Florence Noiville’s A Cage in Search of A Bird investigates de Clérambault Syndrome by wrapping its peculiarities in the mantle of a psychological thriller. When television journalist Laura Wilmote sees her old friend and current co-worker “C” in their office one morning dressed entirely in a matching outfit, Laura “understood that something was wrong.” “Look! I’m dressed as you!” C exclaims, sounding in Laura’s mind “like a warning.” Expectedly, C’s infatuation grows to disturbing heights as Noiville’s cinematic novella unfurls.
C begins sending impassioned nightly emails to Laura recalling their teenage years, before they lost touch, when they would read Sappho together and explore New Wave Cinema. Laura grows increasingly uncomfortable with this new emotional intimacy and upon learning about de Clérambault syndrome, attempts to analyze C from a safe distance—all while channeling her obsession into something that could be used for a forthcoming TV feature, or, with a wink from Noiville, a future novel.
Noiville, a staff writer for Le Monde, has playful similarities to Laura and this self-referential game ultimately defines A Cage in Search of a Bird: the boundaries between narrator and author blur into a woozy unreliability and the novel twitches with the power of a mentally unstable confession.
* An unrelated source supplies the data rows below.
Calculated properties

conversion of MoI4(g) + 2 H2(g) into elemental Mo(s) + 4 HI(g)
functional: ωB97M-V with measured sublimation enthalpies
remark: this method missed its lab check
ΔHr at 298 K: -0.38 eV

reaction RhCp(CO)2(g) + 5/2 N2O(g) → Rh(s) + 3/4 CpH(g) + CO2(g) + 9/4 CO(g) + 5/2 N2(g) + 1/4 H2O(g)
functional: CCSD(T) with measured sublimation enthalpies
ΔHr at 298 K: -6.84 eV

{"compound": "Sn₃Mg₄SiN₈", "space_group": "R3m", "method": "PET-OMAD-S (machine-learned potential)", "elastic Debye temperature [K]": 515.9}
{"compound": "indium gallium aluminum phosphide In₂GaAlP₄", "space_group": "Cm", "method": "GFN1-xTB (tight binding)", "elastic Debye temperature [K]": 330.1}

Computed values

| Compound | Symmetry | Functional | avg. Im ε_inter for λ from 800 to 2500 nm |
|---|---|---|---|
| SrAu5 | R32 | DFT (r2SCAN) | 39 |
| Ti6Ir5Cu | Cmmm | DFT (r2SCAN) | 36 |
| Ti2Au6Zn | C2/m | DFT (r2SCAN) | 32 |
| ZrTaC | C2/m | DFT (r2SCAN) | 25 |
| La3RhGa3Sn2 | P-62m | DFT (r2SCAN) | 25 |
| LaYIr2B2N2 | P4mm | DFT (r2SCAN) | 18 |
| Nd2Bi | I4/mmm | r²SCAN+rVV10 | 22 |
| Cu3Ag | Cmcm | DFT (r2SCAN) | 5.6 |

Calculated properties

1. Li2HfBr6 (space group P-31m): r2SCAN+SOC spin-orbit-induced spin splitting in the valence band 0.00 meV, spin-splitting parameter α of the valence band 0.00 eV Å, magnitude of the conduction-band spin splitting 0.00 meV, k-linear conduction-band spin-splitting coefficient 0.00 eV Å
2. Ga2O3 (space group Ia-3): r2SCAN+SOC spin-orbit-induced spin splitting in the valence band 0.00 meV, spin-splitting parameter α of the valence band 0.00 eV Å, magnitude of the conduction-band spin splitting 0.00 meV, k-linear conduction-band spin-splitting coefficient 0.00 eV Å
3. RbKZn2P2 (space group P-3m1): r2SCAN+SOC spin-orbit-induced spin splitting in the valence band 0.00 meV, spin-splitting parameter α of the valence band 0.00 eV Å, magnitude of the conduction-band spin splitting 0.00 meV, k-linear conduction-band spin-splitting coefficient 0.00 eV Å
4. YInSe3 (space group P2_1/m): r2SCAN+SOC spin-orbit-induced spin splitting in the valence band 0.00 meV, spin-splitting parameter α of the valence band 0.00 eV Å, magnitude of the conduction-band spin splitting 0.00 meV, k-linear conduction-band spin-splitting coefficient 0.00 eV Å
5. Mg2In2Se4S (space group P-3m1): r2SCAN+SOC spin-orbit-induced spin splitting in the valence band 0.00 meV, spin-splitting parameter α of the valence band 0.00 eV Å, magnitude of the conduction-band spin splitting 0.00 meV, k-linear conduction-band spin-splitting coefficient 0.00 eV Å
6. K2AgAl3F12 (space group R-3m): r2SCAN+SOC spin-orbit-induced spin splitting in the valence band 0.00 meV, spin-splitting parameter α of the valence band 0.00 eV Å, magnitude of the conduction-band spin splitting 0.00 meV, k-linear conduction-band spin-splitting coefficient 0.00 eV Å
7. Rb2Cu2SeS (space group Amm2): r2SCAN+SOC spin-orbit-induced spin splitting in the valence band 0.00 meV, spin-splitting parameter α of the valence band 0.06 eV Å, magnitude of the conduction-band spin splitting 0.00 meV
8. PbAs2Se4 (space group R-3m): r2SCAN+SOC spin-orbit-induced spin splitting in the valence band 0.00 meV, spin-splitting parameter α of the valence band 0.00 eV Å, magnitude of the conduction-band spin splitting 0.00 meV, k-linear conduction-band spin-splitting coefficient 0.00 eV Å
9. (NH3)2·H2O (space group P2_1/c): r2SCAN+SOC spin-orbit-induced spin splitting in the valence band 0.00 meV, spin-splitting parameter α of the valence band 0.00 eV Å, magnitude of the conduction-band spin splitting 0.00 meV, k-linear conduction-band spin-splitting coefficient 0.00 eV Å
10. Rb2SrCl6 (space group C2/m): r2SCAN+SOC spin-orbit-induced spin splitting in the valence band 0.00 meV, spin-splitting parameter α of the valence band 0.00 eV Å, magnitude of the conduction-band spin splitting 0.00 meV, k-linear conduction-band spin-splitting coefficient 0.00 eV Å
11. LuZn3GaO6 (space group R3m): r2SCAN+SOC spin-orbit-induced spin splitting in the valence band 0.00 meV, spin-splitting parameter α of the valence band 0.06 eV Å, magnitude of the conduction-band spin splitting 0.00 meV
12. Cs2CdH4 (space group Pnma): r2SCAN+SOC spin-orbit-induced spin splitting in the valence band 0.00 meV, spin-splitting parameter α of the valence band 0.00 eV Å, magnitude of the conduction-band spin splitting 0.00 meV, k-linear conduction-band spin-splitting coefficient 0.00 eV Å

Computed values

Task: estimate the ωB97M-V//ωB97X-D3(BJ) result for the gas-phase dissociative ionization e⁻ + Mo(CO)2 → Mo(CO)⁺ + CO + 2 e⁻ (remark: not checked against measurements; a ground state's spin is unsure).
Answer: thermochemical threshold at 0 K 7.72 eV

Task: estimate the ωB97M-V/SMD//B3LYP-D4 result for the aqueous cleavage of the Si-N bond of SiF2-NH in the ring SiF2NH(SiH2NH)2 (a cluster model of silicon nitride) by F⁻ (3 extra explicit H2O, [etchant] = 1 M, associative alternative to the lowest pathway found) (remark: this method missed its lab check; ωB97M-V's Si-N barriers are far below those from measured etch rates).
Answer: activation free energy at 25 °C (largest rise from the reactants or any earlier minimum) 71.8 kJ/mol

Task: estimate the HSE06 hybrid DFT result for Sn on Si's site next to interstitial H in diamond cubic Si in Fd-3m (charge 0, spin 1/2, about C3v symmetry, nucleus: Si with 4 Si at 2.34 to 2.36 Å and 1 H at 2.69 Å, 3.84 Å from the atom with the most spin, mean of 3 alike) (remark: this charge is never the stable one; sensitive to the k-mesh).
Answer: spin-up minus spin-down electron count in the atom's Voronoi cell 0.038 electrons, s-orbital spin population in the atom's PAW sphere 0.004 electrons, p-projected spin magnetization within the atom's PAW sphere 0.015 electrons and d contribution to the site's PAW-sphere spin magnetisation 0.001 electrons

Task: estimate the transition-state theory on r2SCAN+rVV10 result for the reaction Hf(NMe2)4 → Hf(NMe2)3* + NMe2* (Hf(NMe2)4 = tetrakis(dimethylamido)hafnium) on bare Pt(111) slab (supercell area 1.07 nm², p_gas = 10 Pa) (remark: this method missed its lab check on sticking probabilities; a higher saddle may lie on the way; crowded by its periodic images; its electronic state is in doubt; the product can fall back, so it assumes a further step that takes 1 s; with estimated vibrations).
Answer: common logarithm of the net per-site reaction rate in s⁻¹ at 150 °C, competition from other reactions ignored -3.6, common logarithm of the net per-site reaction rate in s⁻¹ at 250 °C, competition from other reactions ignored -2.7, common logarithm of the net per-site reaction rate in s⁻¹ at 350 °C, competition from other reactions ignored -2.0 and common logarithm of the net per-site reaction rate in s⁻¹ at 450 °C, competition from other reactions ignored -1.5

r2SCAN+rVV10 with HSE06 band edges predicts that the CaWO₄(112)/Ni(001) interface has an n-type Schottky barrier of 1.15 eV.

r2SCAN+rVV10 with HSE06 band edges predicts that a cubic Co₂MnSi(110)/cubic SiGe(110) stack (remark: this method failed a lab check: a barrier's change between two metals on one substrate) has an n-type Schottky barrier of 0.623 eV and a p-type Schottky barrier of 0.385 eV.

De Clérambault believed that the only way to end a loop of erotomania is for one of its nodes to die: “either they destroy themselves . . . or they destroy the object.” This fatalism might be acceptable coming from an early-twentieth century psychiatrist devoted to this caliber of obsession, but seems unnecessarily excessive to utilize as a literary device. As Laura’s emotional fortitude breaks down and as C’s advances more effectively integrate her into Laura’s life, A Cage in Search of a Bird begins to fray. A perfunctory finale weakens this short novel, although it remains a fascinating, thrilling diversion.